I telephoned my roommate Christmas day to wish him well. He asked me about the box that I used. Come to find out, the gift that my roommate had received was meant to be regifted! Now he was stuck with it!


After opening gifts I popped in an Indian movie much to the dismay of the rest of my family. I brought three of them to watch while I was down and only managed to see one. Although my dad won’t admit it, I know he was getting into it as the movie progressed. As usual, I enjoyed every minute of it!


We finally made our way, my mom, dad, and I (my sister had left immediately after opeing gifts) to grandma’s house for Christmas dinner. When I arrived, I opened the gifts from my grandparents and my two uncles. They have absolutely no clue as to what I might enjoy for Christmas but that doesn’t matter really. Whether they gave me anything or not would have no significance to me. I only come home to spend time with them, visit, and relax.

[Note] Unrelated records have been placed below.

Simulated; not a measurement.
{"formula": "BaZrV2O8", "space_group": "P-3m1", "property": "band gap", "method": {"name": "HSE06, without phonons or spin–orbit coupling, but for the values that name the coupling", "program": "dft"}, "values": {"band_gap_eV": 4.55, "gap_type": "direct", "valence_top_at": "Γ", "conduction_bottom_at": "Γ", "least_direct_gap_eV": 4.55, "band_gap_with_spin_orbit_eV": 4.53}, "structure": {"cell": {"a": 5.627, "c": 7.311}, "sites": [["Ba", "1a", 0, 0, 0], ["Zr", "1b", 0, 0, 0.5], ["V", "2d", "1/3", "2/3", 0.2462], ["O", "2d", "1/3", "2/3", 0.0217], ["O", "6i", 0.1648, 0.8352, 0.3196]], "relaxed_in": "r²SCAN", "starting_structure": "a calculated one, made by putting other elements into a structure from the Materials Project or the Crystallography Open Database and relaxing it with the learned potential PET-OMat"}, "ground_state": {"method": "r²SCAN", "program": "dft", "energy_above_hull_meV_per_atom": 0, "band_gap_eV": 3.44, "magnetic_order": "none"}, "notes_on_the_results": {"notes": ["The gap with spin–orbit coupling is HSE06's, less the 0.02 eV that the coupling takes from the gap in r²SCAN on this structure."], "on_the_method": {"known_error": "In our tests on 35 oxides of early transition metals to which it gave over 4 eV, HSE06's gap was always wider than the measured one, mostly an edge of absorption, by 1.0 eV on average."}}, "run_times": {"this_property": ["HSE06 single point with band energies (12 atoms, 36 k-points, bands at 3 k-points): 20 s on 16 vCPUs (AMD EPYC).", "r²SCAN+SOC single point with band energies (12 atoms, 4×4×4 k-mesh, with a search for the band edges over many further k-points): 11 s on 16 vCPUs (AMD EPYC).", "Together these used 8.3 vCPU-minutes.", "Of these, the runs added for a study of the band edges with spin–orbit coupling (methods run: r²SCAN+SOC) used 2.9 vCPU-minutes.", "A calculation may also rest on runs that weren't added for it."]}}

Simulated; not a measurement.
{"formula": "Sr2PtSi2", "space_group": "C2/m", "property": "electric field gradients and quadrupole couplings", "method": {"name": "r²SCAN", "program": "our DFT code", "known_error": "In our tests on 74 crystals, 83 quadrupole couplings of various elements lay typically 10% from the measured ones, and within 25% four times in five, though small ones can be far off."}, "notes": ["The gradients are for atoms at rest. Vzz is the tensor's principal value of largest size. A coupling is the size of eQVzz/h, for the isotope's tabulated quadrupole moment Q (Stone, IAEA, INDC(NDS)-0833, 2021). A site's number counts its element's sites in the structure's order. The gradients are calculated with harder PAW data than usual, which can change the gradients at elements other than Pt by about a tenth.", "Spin–orbit coupling is left out, which can move the gradients at and beside Pt. In our tests it moved some heavy elements' by next to nothing, and Bi's in Bi₂Se₃ by over half.", "The gradient at Pt is what is left of large parts that cancel. In our repeats of gradients over 0.3 × 10²¹ V/m² that passed our other checks, our DFT code's and VASP's sizes differed by over a quarter at 3 of 36 sites of Pd and 12 of 55 of Pt."], "caution": "Some of these results are doubtful; see the notes after them.", "structure": {"cell": {"a": 11.711, "b": 4.37, "c": 10.8, "beta": 118.05}, "sites": [["Sr", "4i", -0.0044, 0, 0.334], ["Sr", "4i", 0.1894, 0, 0.1054], ["Pt", "4i", 0.2895, 0, 0.6618], ["Si", "4i", 0.3021, 0, 0.4375], ["Si", "4i", 0.4987, 0, 0.1134]], "relaxed_in": "r²SCAN", "starting_structure": "a guess, made by putting other elements into a known structure and scaling its cell"}, "values": {"sites": {"Sr1": {"Vzz_1e21_V_per_m2": -4.88, "asymmetry": 0.68, "isotope": "87Sr", "quadrupole_coupling_size_MHz": 36.0, "highest_NQR_line_MHz": 5.77}, "Sr2": {"Vzz_1e21_V_per_m2": 2.31, "asymmetry": 0.72, "isotope": "87Sr", "quadrupole_coupling_size_MHz": 17.0, "highest_NQR_line_MHz": 2.71}, "Si1": {"Vzz_1e21_V_per_m2": 3.43, "asymmetry": 0.05}, "Si2": {"Vzz_1e21_V_per_m2": 1.88, "asymmetry": 0.21}}}, "ground_state": {"method": "r²SCAN", "program": "our DFT code", "energy_above_hull_meV_per_atom": 132, "magnetic_order": "none"}, "notes_on_the_results": {"notes": ["By Löwdin's projections, Pt's d orbitals hold 8.95 electrons, and dxy + dx²−y² − (dxz + dyz)/2 − dz² is −0.07, with z along the axis of Vzz. These counts move charge from anions to cations, so they compare only between sites with like neighbours, and to about 0.03 electron. A positive imbalance makes Vzz more positive, but uneven p orbitals, which aren't counted, often outweigh it.", "At Sr1, Sr2, Si1 and Si2, a coarser mesh of k-points may change the gradient by up to a quarter, or by 0.04 × 10²¹ V/m² where it is small.", "The remaining notes are on the crystal's structure and ground state.", "The crystal's relaxation moved far from the starting structure."]}, "run_times": {"this_property": ["Our DFT code, r²SCAN single point with electric field gradients, 2 runs (10 atoms, 800 eV cutoff): 39 s (810 k-points) and 65 s (1,680 k-points) on 16 vCPUs (AMD EPYC).", "Our DFT code, r²SCAN single point (10 atoms, 432 k-points): 16 s on 16 vCPUs (AMD EPYC).", "Together these used 32 vCPU-minutes."]}}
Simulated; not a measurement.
{"formula": "V2CrNi", "space_group": "P4/mmm", "property": "magnetic ground state among collinear orders", "method": {"name": "r²SCAN", "program": "dft", "known_error": "On metals of V to Ni other than oxides and halides in our tests, it told rightly whether a magnet has a net moment or is an antiferromagnet in 82 of 96, made strong magnets' net moments 14% too large on average, and gave moments to 13 of 22 that have no magnetic order. Its competing phases and elements may have used any of our builds. Put on one zero, their energies agreed within 0.13 meV per atom in nine of ten, but about one magnetic run in fifty ended in another state."}, "notes": ["The moments are spins alone, and a site's is that within a sphere whose radius is about 0.4 of its atom's shortest bond.", "The polarisation is averaged over about 0.1 eV.", "Moments that are too large can reverse the polarisation's sign, as they do in iron.", "r²SCAN puts the magnetic metals Cr, Fe and Co too low in energy beside many of their compounds, so one that has been made can seem unstable, most of all where that element is among its competing phases.", "In our tests r²SCAN made most magnetic metals' net moments too large, a few by over half. A weak moment can be several times too large, and even a large one may not be real."], "caution": "Some of these results are doubtful; see the notes after them.", "values": {"magnetic_order": "ferrimagnetic", "kind_of_order_is_decided_in_this_method": true, "net_moment_μB_per_formula_unit": 1.63, "magnetisation_T": 0.38, "site_moments_μB": {"V": 1.1, "Cr": -1.35, "Ni": 0.52}, "spin_polarisation_at_fermi_level_percent": 30, "list_of_orders": [{"order": "the ground state's order (spins opposed in all of the Cr–V pairs at 2.51 Å, none of the V–V pairs at 2.80 Å, none of the Cr–Cr pairs at 2.95 Å, none of the Ni–Ni pairs at 2.95 Å and none at 5.68 Å)", "energy_meV_per_magnetic_atom": 0}, {"order": "spins opposed in all of the Ni–Ni pairs at 2.95 Å and all at 5.68 Å (no moment on V, no moment on Cr and 0.7 μB on Ni)", "energy_meV_per_magnetic_atom": 30}, {"order": "spins opposed in all of the V–V pairs at 2.80 Å, none of the Ni–Ni pairs at 2.95 Å and all at 5.68 Å (0.6 μB on V and no moment on Cr)", "energy_meV_per_magnetic_atom": 30}]}, "structure": {"cell": {"a": 2.95, "c": 5.684}, "sites": [["V", "2g", 0, 0, 0.2464], ["Cr", "1c", 0.5, 0.5, 0], ["Ni", "1d", 0.5, 0.5, 0.5]], "relaxed_in": "r²SCAN", "starting_structure": "a calculated one from the Alexandria database"}, "ground_state": {"method": "r²SCAN", "program": "dft", "energy_above_hull_meV_per_atom": 81}, "notes_on_the_results": {"notes": ["By their coarse meshes of k-points, the list's energies can be several meV off.", "Spins are opposed in all of the Cr–V pairs at 2.51 Å and in none of the Ni–V pairs at 2.54 Å.", "This is the lowest state found from 26 collinear starts. The list's distances and energies, per V or Cr or Ni atom, are from rougher runs with fewer k-points, on the structure relaxed from parallel spins. Some spins of a parallel start turned over by themselves, so there is no relaxed parallel state to compare with. The list leaves out further states, from +33 up."]}}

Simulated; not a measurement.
{"formula": "TlAg5F6", "space_group": "C2/m", "property": "spin–orbit splittings at the band edges", "method": {"name": "r²SCAN with spin–orbit coupling", "program": "dft", "known_error": "In our tests on 11 semiconductors with no atom heavier than tellurium, r²SCAN's split-off energies were typically 5% under the measured ones (in Carrier and Wei, arXiv:cond-mat/0403409), while its gaps are usually too narrow, and its spin splittings have had only one test against measurement (Sakano et al., arXiv:1205.3005)."}, "notes": ["The bands, and so the gap, were made self-consistent with spin–orbit coupling, with no atom moved.", "The crystal has an inversion, which with time reversal keeps every level twofold, so no band's spins are split.", "Coordinates of k are in the reciprocal axes of the conventional cell.", "The remaining notes are on the crystal's structure and ground state.", "r²SCAN puts Cu's and Ag's filled d levels too high, so such a compound's gap is typically 1 to 2 eV too narrow, and can close."], "structure": {"cell": {"a": 5.911, "b": 10.047, "c": 6.485, "beta": 107.58}, "sites": [["Tl", "2a", 0, 0, 0], ["Ag", "2d", 0, 0.5, 0.5], ["Ag", "4g", 0, 0.3164, 0], ["Ag", "4h", 0, 0.1438, 0.5], ["F", "4i", 0.2957, 0, 0.7707], ["F", "8j", 0.2302, 0.3186, 0.7255]], "relaxed_in": "r²SCAN", "starting_structure": "a calculated one from the Alexandria database"}, "values": {"r²SCAN_gap_without_the_coupling_eV": 1.49, "r²SCAN_gap_with_the_coupling_eV": 1.43, "valence_top_at": "near k = (0.25, 0.99, 0.25)", "conduction_bottom_at": "zone-boundary point k = (0, 0, 0.5)", "valence_spin_splitting_meV": 0, "valence_spin_splitting_coefficient_α_eV_Å": 0, "conduction_spin_splitting_meV": 0, "conduction_spin_splitting_coefficient_α_eV_Å": 0}, "ground_state": {"method": "r²SCAN", "program": "dft", "energy_above_hull_meV_per_atom": 33, "magnetic_order": "none"}, "notes_on_the_results": {"notes": ["Without the coupling, neither edge is a threefold level that lies clear of the other bands, so no split-off energy is given."]}, "run_times": {"this_property": ["r²SCAN+SOC single point with band energies (12 atoms, 60 k-points, with a search for the band edges over many further k-points): 15 s on 16 vCPUs (AMD EPYC)."]}}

Dinner was fabulous. Everyone always makes something for the dinner. I make asparagus. My mom makes dressing. My aunt makes dinner rolls. My grandma puts everything else together. There seems to always be an enormous amount of food but very little left over. Everything tasted sooo good. I miss home-cooking a lot. But I realized something this time when I was down. Home cooked food is great but it’s the relationships you have with people doing the home-cooking that makes it taste all that much better. It’s the time spent in the kitchen while everyone is busy cooking, laughing, and joking around that makes food home-cooked.


After dinner, with everyone now doubled in size, we took the usual post dinner naps. My granddad was the first to conk out on the recliner. Everyone else then followed as if they had practiced it all year. I guess this is where I get my superior sleeping skills. I can sleep no matter what if I want to and so can pretty much the rest of my family. We all slept for at least a couple hours and then woke up to eat more!


Later that night my friends from high school were having a get together. It had been years since I’d seen some of them. They were still the same. I guess not much changes when you stay in the same the place you have been your entire life. You see the same people everyday who hold the same values and ideas. Very little change is likely to occur. We all played games for a few hours that night and laughed and visited with each other. It was a nice time and it was nice to see them all again.


I couldn’t believe it but the next day is Tuesday. My time with my family has already come and gone. It went by so incredibly fast. This was one of the best Christmas’ I’ve had. I think the more time I spend away from my family the more I cherish each visit home.


After I left my friends, I went back to say my goodbyes to my grandparents, uncles, aunts, and cousins. It was sad having to say goodbye. I hugged my grandma as tears began to fill my eyes. I hate saying goodbye. I didn’t cry because it seems silly. After all, I will see them again.


My mom and sister drove me to the airport on Tuesday afternoon. We said goodbye in the airport and off I was back to my life in Chicago.